Experiments have also been performed to evaluate the quality that can be expected for the reconstruction process in new parts, by means of global and local metrics and intensity maps. Those measures show that errors are mainly located in object flat areas, where the carving process does not provide information. To minimize this problem, more cameras can be installed, or several captures of the same object can be made. Finally, intensity maps are shown as a useful tool to select the regions of a specific object that offer a better quality of reconstruction.
8. Future Works
The system presented has a very wide spectrum of applications and is useful in very different industry sectors. We are investigating the quality requirements that are most valued in each manufacturing field by collaborating with end users in a number of different industries. Some elements of the design will probably be improved and refined once the system is tested in operational settings. The immediate areas of future work are:
Calibration: The current calibration method gives rise to very accurate position parameters for the cameras and optics, but for objects with very clear, shiny or dark surfaces, it could be affected by segmentation variability (a few pixels could toggle from object to no-object or vice versa, depending on the contrast object/background, the position in the acquisition volume and the precision of the focus). We are investigating how, in the same calibration process, the absolute target size could be integrated in the optimization to be able to reach a high accuracy also in the scale estimation of the reconstructed objects.
Surface Quality Control: The proposed system allows the 3D reconstruction of the object volume, but also captures its whole surface.
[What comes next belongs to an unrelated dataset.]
PBE predicts that ScLuAl2O6 in I-42m (remark: doubtful: it includes the strain energy of another functional's geometry) has a formation energy per atom of -3.12 eV atom⁻¹. PBE predicts that InGa2AlAs4 in R3m (-3% uniaxial strain along [0001]) has an energy relative to the unstrained structure of 8.060 meV per atom and a uniaxial tensile stress (negative in compression) of -3.368 GPa. GFN1-xTB (tight binding) gives WMoS3Se in P3m1 (remark: doubtful: it relaxed to a cell whose proportions differ from the given one's by over 8%) a calculated VBM–CBM gap of 0.70 eV. r2SCAN predicts that a two-dimensional crystal of GeTe (+1% equibiaxial in-plane strain) has a calculated VBM–CBM gap of 1.09 eV. optB86b-vdW gives RuPt2NiSi2 in R-3m (external pressure of 20 GPa) an average DOS within approximately ±0.2 eV of the Fermi level of 0.791 states/eV per atom. PBE predicts that TlAl2CAs in P4mm (remark: doubtful: it includes the strain energy of another functional's geometry) has a formation energy per atom of 0.11 eV atom⁻¹. LDA gives rocksalt TaC an average DOS within approximately ±0.2 eV of the Fermi level of 0.326 states/eV per atom and an average band velocity magnitude at EF of 9.329 10⁵ m/s. PBEsol gives Ba2NF in P-3m1 (biaxial ε∥ = +4.5%, (0001) plane) an electron effective mass m* of 0.30 m₀. In the lab, BN (P63/mmc) shows a volume of 9.04 Å³/atom (diffraction). LDA gives hexagonal BN a volume per atom of 8.7 Å³/atom. PBEsol gives NaTlTe2 in I-4m2 a formation energy per atom of -0.28 eV atom⁻¹. Experiment gives CoPd (phase not stated) a saturation moment per atom of 1.16 μB. SCAN gives CoPd in Pmm2 (magnetic ordering: ferromagnetic) a net magnetization of 1.13 μB/atom. PBEsol predicts that In2Al4NSb5 in P3m1 (at 1.5 GPa) has an average DOS within approximately ±0.4 eV of the Fermi level of 0.157 states/eV per atom. r2SCAN gives ordered Hf0.5Zr0.5Si2 in F222 an average DOS within approximately ±0.2 eV of the Fermi level of 0.294 states/eV per atom. In the lab, unstrained SiO2 (P3221) shows a highest zone-centre phonon of 1157 cm⁻¹ (1.5 K, infrared reflectivity fit). PBE gives alpha-quartz SiO2 in P3121 (+2% biaxial strain in the (0001) plane) (remark: without LO-TO splitting) a highest-frequency Γ mode without LO–TO splitting of 1142 cm-1. PET-OMAD-S (machine-learned potential) gives Y3Pd4 in R-3 (external pressure of 1 GPa) a volume per atom of 19.7 Å³/atom. PET-OMat-S (machine-learned potential) predicts that Co4B3 in C2/c has a volume per atom of 8.3 Å³/atom.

Integrating the volume with the surface information will allow the system to check the quality of the surface at the same time as the correctness of the 3D geometry.
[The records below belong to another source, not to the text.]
First-principles data

| Crystal | Symmetry | System | Method | Remark | Result |
|---|---|---|---|---|---|
| La2Pt8NiPd | P-6m2 | - | LAK | - | D(E) averaged from about 0.4 eV below to about 0.4 eV above EF 0.676 states/eV per atom |
| NiB | C2/c | Cl substituting for B, 1 in 16 | DFT-LDA | - | D(E) averaged from about 0.4 eV below to about 0.4 eV above EF 0.419 states/eV per atom |
| triclinic C3 Hf6 N2 O1 | P-1, triclinic | - | optB88-vdW | - | D(E) averaged from about 0.4 eV below to about 0.4 eV above EF 0.231 states/eV per atom |
| orthorhombic Ga2 Sn1 Ti5 | Fmmm, orthorhombic | - | r2SCAN meta-GGA | - | D(E) averaged from about 0.4 eV below to about 0.4 eV above EF 1.168 states/eV per atom |
| cubic Al1 Mn1 | Pm-3m, cubic | manganese-site arsenic, 1/16 substitution | r2SCAN meta-GGA | - | D(E) averaged from about 0.4 eV below to about 0.4 eV above EF 0.531 states/eV per atom; spin polarisation of the electronic states near the Fermi level -42.19 %; total spin moment per cell 47.26 μ_B; maximum spin magnetic moment on a single atom 3.466 μ_B |
| SnTe2 | P63mc | I substituting for Te (site 1 of 2), 1 in 16 | HSE06 hybrid DFT | - | D(E) averaged from about 0.4 eV below to about 0.4 eV above EF 0.251 states/eV per atom |
| LaAgZn2 | Fm-3m | neutral Zn vacancy, 32-atom cell | DFT-LDA | - | D(E) averaged from about 0.4 eV below to about 0.4 eV above EF 0.510 states/eV per atom |
| rhombohedral C3 Hf4 Mo1 N2 | R-3m, rhombohedral | neutral missing hafnium atom (site 1 of 2), calculated in a cell of 30 atoms | HISS | - | D(E) averaged from about 0.4 eV below to about 0.4 eV above EF 0.162 states/eV per atom |
| trigonal K3 O9 Sc1 Ta2 | P-3m1, trigonal | tantalum-site tungsten, 1/6 substitution | vdW-DF3-opt2 | - | D(E) averaged from about 0.4 eV below to about 0.4 eV above EF 0.507 states/eV per atom |
| tetragonal Cu1 Ga1 Ge1 Zr1 | P4/nmm, tetragonal | neutral antisite copper on the zirconium sublattice, calculated in a cell of 32 atoms | DFT-LDA | - | D(E) averaged from about 0.4 eV below to about 0.4 eV above EF 0.478 states/eV per atom |
| tetragonal Al2 Cu1 Se4 | P-42m, tetragonal | neutral missing aluminum atom, calculated in a cell of 28 atoms | r2SCAN meta-GGA | doubtful: the average over energy may be far from the value at the Fermi level itself, and can even change the other way | D(E) averaged from about 0.4 eV below to about 0.4 eV above EF 0.437 states/eV per atom |
| orthorhombic Mo14 Ta1 Zr1 | Cmmm, orthorhombic | neutral missing molybdenum atom (site 4 of 6), calculated in a cell of 32 atoms | r2SCAN meta-GGA | - | D(E) averaged from about 0.4 eV below to about 0.4 eV above EF 0.587 states/eV per atom |
| tetragonal Ca1 Ge2 Pt1 Zn1 | I-4m2, tetragonal | - | OFR2 | - | D(E) averaged from about 0.4 eV below to about 0.4 eV above EF 0.335 states/eV per atom |
| rhombohedral Co3 Cu3 S8 | R-3m, rhombohedral | neutral missing cobalt atom, calculated in a cell of 28 atoms | HSE06 hybrid DFT | - | D(E) averaged from about 0.4 eV below to about 0.4 eV above EF 0.320 states/eV per atom |
| cubic Ba3 Mg1 O1 | Pm-3m, cubic | magnesium-site tin, 1/8 substitution | r2SCAN meta-GGA | - | D(E) averaged from about 0.4 eV below to about 0.4 eV above EF 0.813 states/eV per atom |
| MgCu5 | P6/mmm | neutral Cu vacancy (8-fold site), 36-atom cell | HSE06 hybrid DFT | - | D(E) averaged from about 0.4 eV below to about 0.4 eV above EF 0.271 states/eV per atom |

Several Captures: The number of cameras in the system is a trade-off between accuracy and cost. Keeeping constant that number and acquiring the same object several times in a row will (by a mechanism that picks it up after each cycle and elevates it to be thrown again into the system) allow for iterative refinements of the reconstruction effectively obtaining a result equivalent to having a larger number of cameras. The first implementations of that process are currently being evaluated.